*Assigned task*.
In the records below, find the line with "N 4.507 -2.087 4.432" and the line with "Hf 2.247 2.234 -0.02". Print both exactly, along with every line between them, and no other line.

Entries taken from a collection
Relaxed structures: HfN

In HfN, one Hf atom in 16 was replaced by Pd, Re or Pt. All runs used one cell of 32 atoms, in which the atoms and the lattice relaxed.

Pd substituting for Hf in HfN (Fm-3m), 1 in 16, relaxed in r2SCAN:
32
Lattice="4.5312 -4.5457 4.5455 4.5312 4.5455 -4.5457 -4.5314 4.5507 4.5507" pbc="T T T"
N 4.532 4.444 -2.095
Hf 2.249 2.234 -0.018
Hf 6.814 2.234 -0.019
N 4.531 2.259 -0.017
N 2.266 4.524 -0.029
Hf 4.531 4.542 0.002
Hf 2.243 6.832 -0.021
Pd -0.004 0.426 0.419
Hf 2.249 -0.011 2.227
Hf 6.814 -0.011 2.227
N 4.531 4.514 2.172
Hf 0 6.805 2.238
N 4.531 -0.009 2.252
Hf 0 2.298 2.291
N 2.265 2.264 2.256
Hf 4.531 2.288 2.28
N 6.798 2.264 2.256
N 0 4.527 2.258
Hf 2.288 4.532 2.279
N 2.265 6.815 2.262
N 4.532 -2.087 4.437
N 2.266 -0.022 4.517
Hf 4.531 0.009 4.534
N 4.531 2.18 4.507
N 0 2.265 4.52
Hf 2.288 2.286 4.524
N -2.159 4.5 4.492
N 2.159 4.5 4.492
Hf 0 4.55 4.543
Hf 2.243 -0.014 6.825
Hf 0 2.246 6.798
N 2.265 2.269 6.807

Pd substituting for Hf in HfN (Fm-3m), 1 in 16, relaxed in PBEsol:
32
Lattice="4.5066 -4.5147 4.5147 4.5067 4.5147 -4.5148 -4.5066 4.5289 4.529" pbc="T T T"
N 4.507 4.44 -2.094
Hf 2.239 2.226 -0.018
N 4.507 2.247 -0.017
Hf 6.774 2.226 -0.018
N 2.253 4.5 -0.022
Hf 4.507 4.515 0.005
Hf 2.232 6.79 -0.013
Pd -0.001 0.407 0.4
Hf 2.239 -0.011 2.218
N 4.507 -0.01 2.24
Hf 6.774 -0.011 2.218
N 2.251 2.252 2.244
N 6.762 2.252 2.244
N 4.507 4.488 2.17
Hf 0 6.776 2.23
Hf 0 2.285 2.278
Hf 4.507 2.273 2.266
N 0 4.508 2.252
Hf 2.275 4.509 2.268
N 2.253 6.775 2.253
N 4.507 -2.087 4.432
N 2.253 -0.015 4.493
Hf 4.507 0.013 4.508
N 4.507 2.177 4.481
N 0 2.259 4.501
Hf 2.275 2.276 4.502
N -2.157 4.48 4.472
Hf 0 4.53 4.523
N 2.157 4.48 4.472
Hf 2.232 -0.006 6.783
Hf 0 2.238 6.769
N 2.253 2.261 6.768

Pd substituting for Hf in HfN (Fm-3m), 1 in 16, relaxed in HSE06:
32
Lattice="4.528 -4.5408 4.5409 4.528 4.5409 -4.5408 -4.5279 4.5458 4.5458" pbc="T T T"
N 4.528 4.453 -2.093
Hf 2.247 2.234 -0.02
Hf 6.809 2.234 -0.02
N 4.528 2.258 -0.018
N 2.264 4.52 -0.028
Hf 4.528 4.535 0.002
Hf 2.242 6.824 -0.02
Pd 0.001 0.418 0.411
Hf 2.247 -0.013 2.227
Hf 6.809 -0.013 2.227
N 4.528 4.51 2.166
Hf 0 6.801 2.237
N 4.528 -0.011 2.25
Hf 0 2.292 2.285
N 2.262 2.26 2.252
Hf 4.528 2.283 2.275
N 6.794 2.26 2.252
N 0 4.525 2.256
Hf 2.286 4.528 2.276
N 2.264 6.807 2.259
N 4.528 -2.086 4.446
N 2.264 -0.021 4.513
Hf 4.528 0.01 4.528
N 4.528 2.173 4.503
N 0 2.263 4.517
Hf 2.286 2.283 4.521
N -2.153 4.499 4.492
Hf 0 4.542 4.535
N 2.154 4.499 4.492
Hf 2.242 -0.013 6.816
Hf 0 2.244 6.794
N 2.264 2.266 6.8

Re substituting for Hf in HfN (Fm-3m), 1 in 16, relaxed in r2SCAN:
{"group": "Im-3m", "cell": {"a": 9.025}, "sites": [["Hf", "6b", 0, 0, 0.5], ["Hf", "24h", 0, 0.2499, 0.2499], ["N", "8c", 0.25, 0.25, 0.25], ["N", "12d", 0, 0.25, 0.5], ["N", "12e", 0, 0, 0.2518], ["Re", "2a", 0, 0, 0]]}

Re substituting for Hf in HfN (Fm-3m), 1 in 16, relaxed in PBEsol:
{"group": "Im-3m", "cell": {"a": 8.974}, "sites": [["Hf", "6b", 0, 0, 0.5], ["Hf", "24h", 0, 0.2498, 0.2498], ["N", "8c", 0.25, 0.25, 0.25], ["N", "12d", 0, 0.25, 0.5], ["N", "12e", 0, 0, 0.2501], ["Re", "2a", 0, 0, 0]]}

Re substituting for Hf in HfN (Fm-3m), 1 in 16, relaxed in HSE06:
{"group": "Im-3m", "cell": {"a": 9.013}, "sites": [["Hf", "6b", 0, 0, 0.5], ["Hf", "24h", 0, 0.2498, 0.2498], ["N", "8c", 0.25, 0.25, 0.25], ["N", "12d", 0, 0.25, 0.5], ["N", "12e", 0, 0, 0.2524], ["Re", "2a", 0, 0, 0]]}

Pt substituting for Hf in HfN (Fm-3m), 1 in 16, relaxed in r2SCAN:
{"group": "Fmm2", "cell": {"a": 9.072, "b": 12.875, "c": 12.944}, "sites": [["Hf", "4a", 0, 0, 0.2598], ["Hf", "4a", 0, 0, 0.5006], ["Hf", "4a", 0, 0, 0.7517], ["Hf", "8c", 0, 0.2493, 0.4929], ["Hf", "8c", 0, 0.2495, 0.7473], ["Hf", "16e", 0.247, 0.1232, 0.8733], ["Hf", "16e", 0.2489, 0.1227, 0.1211], ["N", "8b", 0.25, 0.25, 0.2457], ["N", "8b", 0.25, 0.25, 0.4983], ["N", "8c", 0, 0.1245, 0.6228], ["N", "8c", 0, 0.1248, 0.3725], ["N", "8c", 0, 0.1289, 0.8659], ["N", "8c", 0, 0.1455, 0.1237], ["N", "8d", 0.2377, 0, 0.4915], ["N", "8d", 0.2489, 0, 0.7489], ["Pt", "4a", 0, 0, 0.0618]]}

Pt substituting for Hf in HfN (Fm-3m), 1 in 16, relaxed in PBEsol:
{"group": "Fmm2", "cell": {"a": 9.022, "b": 12.783, "c": 12.867}, "sites": [["Hf", "4a", 0, 0, 0.2577], ["Hf", "4a", 0, 0, 0.5005], ["Hf", "4a", 0, 0, 0.7508], ["Hf", "8c", 0, 0.2495, 0.7478], ["Hf", "8c", 0, 0.2498, 0.9941], ["Hf", "16e", 0.2471, 0.1235, 0.8733], ["Hf", "16e", 0.2491, 0.1233, 0.1212], ["N", "8b", 0.25, 0.25, 0.246], ["N", "8b", 0.25, 0.25, 0.498], ["N", "8c", 0, 0.1247, 0.3727], ["N", "8c", 0, 0.1248, 0.6225], ["N", "8c", 0, 0.1283, 0.8661], ["N", "8c", 0, 0.1426, 0.1258], ["N", "8d", 0.2384, 0, 0.4918], ["N", "8d", 0.2496, 0, 0.7484], ["Pt", "4a", 0, 0, 0.0569]]}

Pt substituting for Hf in HfN (Fm-3m), 1 in 16, relaxed in HSE06:
{"group": "Fmm2", "cell": {"a": 9.067, "b": 12.859, "c": 12.917}, "sites": [["Hf", "4a", 0, 0, 0.2587], ["Hf", "4a", 0, 0, 0.4997], ["Hf", "4a", 0, 0, 0.7512], ["Hf", "8c", 0, 0.2494, 0.4936], ["Hf", "8c", 0, 0.2495, 0.7476], ["Hf", "16e", 0.2473, 0.1232, 0.8733], ["Hf", "16e", 0.2488, 0.1229, 0.1211], ["N", "8b", 0.25, 0.25, 0.2457], ["N", "8b", 0.25, 0.25, 0.4983], ["N", "8c", 0, 0.1247, 0.6228], ["N", "8c", 0, 0.125, 0.3725], ["N", "8c", 0, 0.129, 0.8656], ["N", "8c", 0, 0.1443, 0.1249], ["N", "8d", 0.2376, 0, 0.4922], ["N", "8d", 0.249, 0, 0.7485], ["Pt", "4a", 0, 0, 0.0598]]}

*Solution for this exercise*.
N 4.507 -2.087 4.432
N 2.253 -0.015 4.493
Hf 4.507 0.013 4.508
N 4.507 2.177 4.481
N 0 2.259 4.501
Hf 2.275 2.276 4.502
N -2.157 4.48 4.472
Hf 0 4.53 4.523
N 2.157 4.48 4.472
Hf 2.232 -0.006 6.783
Hf 0 2.238 6.769
N 2.253 2.261 6.768

Pd substituting for Hf in HfN (Fm-3m), 1 in 16, relaxed in HSE06:
32
Lattice="4.528 -4.5408 4.5409 4.528 4.5409 -4.5408 -4.5279 4.5458 4.5458" pbc="T T T"
N 4.528 4.453 -2.093
Hf 2.247 2.234 -0.02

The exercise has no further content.